Additional body fields when relevant:

  • quote_id
  • decision_id
  • command_id
  • execution_id
  • inventory_id
  • liquidity_action_id
  • gross_edge_pct
  • price_freshness_ms

Log when:

  • source connection is lost or reestablished
  • price source becomes stale
  • inventory state becomes stale or recovers
  • funding action is requested, seen, credited, delayed, failed, or frozen
  • strategy rejects with a meaningful reason
  • strategy arms or disarms
  • executor arms or disarms
  • command is submitted
  • venue rejects or times out
  • PostgreSQL disconnects or recovers
  • control API changes state

Do not log every healthy message by default.

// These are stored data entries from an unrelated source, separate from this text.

DFT results

At the GFN1-xTB (tight binding) level, Al4SbPAs2 (Pm) shows a largest normal-mode wavenumber at the simulation cell's Brillouin-zone center of 413.1 cm^-1.
At the HSE06 level, a selenium-for-iodine substitution (site 3 of 6) in 6H-PbI2 (1 out of 24) shows a computed largest eigenvalue gap in the neighborhood of the Fermi level of 2.545 eV, a computed energy gap between occupied and unoccupied states of 0.104 eV, a total magnetic moment per cell of 1 μ_B and a largest atomic spin magnetic moment of 0.271 μ_B. Measurements on undoped PbI2 (P-3m1) find a band gap of 2.4 eV.
At the PBE level, ordered AgBr0.75Cl0.25 (Pm-3m) shows a length of lattice vector a of 5.789 Å.
At the PBEsol level, neutral copper on the zirconium site in Cu4AgZr (F-43m) (supercell of 24 atoms) shows a DOS within ~0.4 eV of E_F of 0.476 states/eV per atom.
According to PBE, a (11-20)-oriented ZnK4CSe surface (R3m) (5.5 Å thick film) has an E_surf of 0.18 J/m².
According to MACE-MPA-0 (machine-learned potential), the (100) surface of Sr2HfSnO6 (I4/m) (5.8 Å film) has an E_surf of 1.03 J/m².
According to r2SCAN, a mercury-for-gold substitution (next to 12 Cu) in Cu5Au2Pd (P4/mmm) (25% Hg doping) has a DOS within ~0.4 eV of E_F of 0.260 states/eV per atom.
According to PBE, a neutral Nb-on-Ti antisite in HfTiNbN3 (I4mm) (30-atom cell) has a DOS within ~0.4 eV of E_F of 0.353 states/eV per atom.
At the PBE0@PBE level, Si2GeN4 (P21/m) shows a computed largest eigenvalue gap in the neighborhood of the Fermi level of 6.139 eV and a computed energy gap between occupied and unoccupied states of 6.139 eV.
At the PBE+D3 level, a (001)-oriented CdSb-type ZnAs surface (11.5 Å thick film) shows an E_vac − E_VBM of 4.69 eV.
At the revPBE level, NbVC2 (C2/m) shows a DOS within ~0.4 eV of E_F of 0.460 states/eV per atom.
At the HSE06@PBE level, t-ZrO2 shows a computed largest eigenvalue gap in the neighborhood of the Fermi level of 6.109 eV and a computed energy gap between occupied and unoccupied states of 6.109 eV. In the lab, ZrO2 (P42/nmc) shows a band gap of 5.8 eV (tetragonal).
At the PET-OMat-S (machine-learned potential) level, Fe3NiAs8 (P2/m) shows a formation enthalpy of -0.25 eV/atom.
According to PBEsol, the neutral carbon self-interstitial in Zr3HfCN3 (R3m) (32-atom cell, μ_i = μ_i(pure element)) has a ΔE_f of 4.15 eV.
According to PBEsol, a ruthenium-for-cobalt substitution in Cu2Co (Fm-3m) (12.5% Ru doping) has a DOS within ~0.4 eV of E_F of 1.270 states/eV per atom and a spin polarisation in the vicinity of the Fermi level of -67.65 %.
At the PBEsol level, a slab model of the (111) surface of Cd3Ca (around 13 angstroms thick, outermost calcium swapped out for bismuth) shows a work function Φ of 3.89 eV.
According to PBEsol, alpha-Sn (Fd-3m) has a length of lattice vector a of 6.523 Å, a ρ_calc of 5.683 g/cm^3, a mean nearest-neighbour distance of 2.824 Å and a smallest separation between two non-hydrogen atoms of 2.824 Å. In the lab, it shows a = 6.491 Å (α, diamond, 298 K) and a density of 5.75 g/cm³ (grey tin, 293 K).
According to vdW-DF, a sheet of WMoO6 (Pm) (1 layer) (remark: doubtful) has an E_vac − E_VBM of 8.14 eV.
According to PET-OMat-S (machine-learned potential), a (110)-oriented TiMo surface (Pm-3m) (8.8 Å thick film) has an E_surf of 1.90 J/m².
At the MACE-MPA-0 (machine-learned potential) level, ordered Li2Se0.75S0.25 (Pm-3m) shows a B_0 of 34 GPa.
According to revPBE, a 2D slab of ordered GeTe0.625Se0.375 has a directional harmonic mean hole mass ⟨1/m_h*⟩⁻¹ of 0.196 m₀.
According to r2SCAN, SnGe2SiO8 (Pmmm) has an effective mass of electrons of 0.25 m₀.
At the PW91 level, a slab model of the (111) surface of Cu3Au (~11 Å thick) shows a DOS within ~0.2 eV of E_F of 0.365 states/eV per atom.
At the r2SCAN level, a (11-20)-oriented Sn2Mg2As3 surface (R3m) (8.1 Å thick film) shows an E_vac − E_VBM of 4.67 eV.
According to PET-MAD-S 1.6 (machine-learned potential), Zr substituting for Hf (site 2 of 4) in Hf4TiC2N3 (Cm) (1 in 12) has a substitution energy E_sub of 0.12 eV.
At the PBEsol level, the (11-20) surface of Cd2HgSeTe2 (P3m1) (4.5 Å film) shows a mean nearest-neighbour distance of 2.662 Å, a slab thickness between the outermost nuclei of 2.947 Å and a closest atom–atom distance of 2.567 Å.
According to LDA, a 2D slab of 2H-VS2 (3 layers thick) has a net magnetization of 0.22 μ_B/atom.
According to PBEsol, a (110)-oriented VN surface (F-43m) (10.8 Å thick film) (remark: doubtful: it includes the strain energy of another functional's geometry) has an E_surf of 1.70 J/m².
At the PBE0@PBE level, a (001)-oriented B1 LiH surface (16.1 Å thick film) shows an EA of 1.17 eV.
According to PBEsol, a (001)-oriented MnAs surface (Pnma) (11.9 Å thick film) has a DOS within ~0.2 eV of E_F of 0.664 states/eV per atom, a spin polarisation in the vicinity of the Fermi level of -29.38 % and a largest atomic spin magnetic moment of 2.689 μ_B.
At the r2SCAN level, TiTaW2 (Cmm2) shows a DOS within ~0.2 eV of E_F of 1.034 states/eV per atom and an average Fermi velocity of 3.846 10⁵ m/s.
At the PBE level, a neutral magnesium vacancy in ordered Mg0.5Zn0.5O (R3m) (supercell of 28 atoms) shows an avg. 1NN radial relaxation around the defect (+ outward, − inward) of 0.244 Å and a largest host-atom relaxation distance of 0.252 Å.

Failure and failover behavior

Reference pricing

  • Kraken failure with fresh CoinGecko:
    • allowed only if fallback policy says yes
    • decision records must note fallback source use
  • both sources stale:
    • strategy blocks all execution

Inventory state

  • missing or stale inventory state:
    • strategy may still emit a non-actionable rejected decision
    • strategy must not emit cmd.execute_trade
  • pending funding action:
    • remains non-spendable
    • must be visible in control state and durable records
  • treasury action service down:
    • already funded trading may continue if inventory-sync is fresh
    • new funding or withdrawal operations must be blocked visibly

Persistence

  • PostgreSQL unavailable:
    • history-writer unhealthy
    • system must surface that audit history is impaired
    • if the user wants strict mode, strategy or executor may be blocked until persistence returns

Execution

  • timeout with unknown venue outcome:
    • emit explicit uncertain result
    • preserve idempotency state for recovery
  • restart after partial submission:
    • executor must not blindly resubmit without checking prior state
  • executor sees lower real inventory than strategy snapshot:
    • emit explicit failure result
    • do not attempt fallback treasury movement

Testing and validation plan

Unit tests

  • implied-rate calculation for both directions
  • explicit EURe/EUR pricing-basis test
  • threshold checks
  • stale-price blocking
  • insufficient-inventory blocking
  • pending-deposit-not-spendable blocking
  • command emission only when armed
  • idempotency transitions in executor

Integration tests

  • pricing service emits canonical reference-price events
  • inventory-sync emits credited vs pending inventory state correctly
  • liquidity-manager records funding actions and status transitions
  • strategy consumes demand, pricing, and inventory and emits decision plus command as expected
  • history-writer persists linked records across topics
  • executor publishes result records for success and failure paths

Runtime validation in cluster

  • inspect each service /state
  • verify live reference pricing updates
  • verify live internal inventory state
  • verify one treasury funding path from request or deposit tracking to credited inventory
  • verify strategy and executor start disarmed on a fresh deploy
  • observe a rejected decision due to block condition
  • arm strategy and executor
  • keep the first live max notional tiny, on the order of a few EURe, before any larger cap
  • observe one command emission
  • observe one real Near Intents execution attempt
  • verify PostgreSQL contains the full linked chain

Deliberately rejected for this turn

  • dashboards
  • broad multi-pair abstractions
  • ML training infrastructure
  • broad backtest framework
  • polished operator UI
  • warehouse or lakehouse design

Expected deliverables

  • market-reference-ingest
  • inventory-sync
  • liquidity-manager
  • history-writer
  • strategy-engine
  • trade-executor
  • PostgreSQL schema and migrations or equivalent setup
  • updated Kafka topic creation and config
  • shared control API pattern for all long-running services
  • tests for strategy, inventory, persistence, and executor behavior
  • docs for operations, arm or disarm flow, and inspection commands

Validation target

This turn is only complete when the deployed system can, through repo-controlled services alone, take one live active-pair quote, price it, verify credited internal inventory, decide on it, gate it, submit a real Near Intents execution attempt, and preserve the full record chain in PostgreSQL.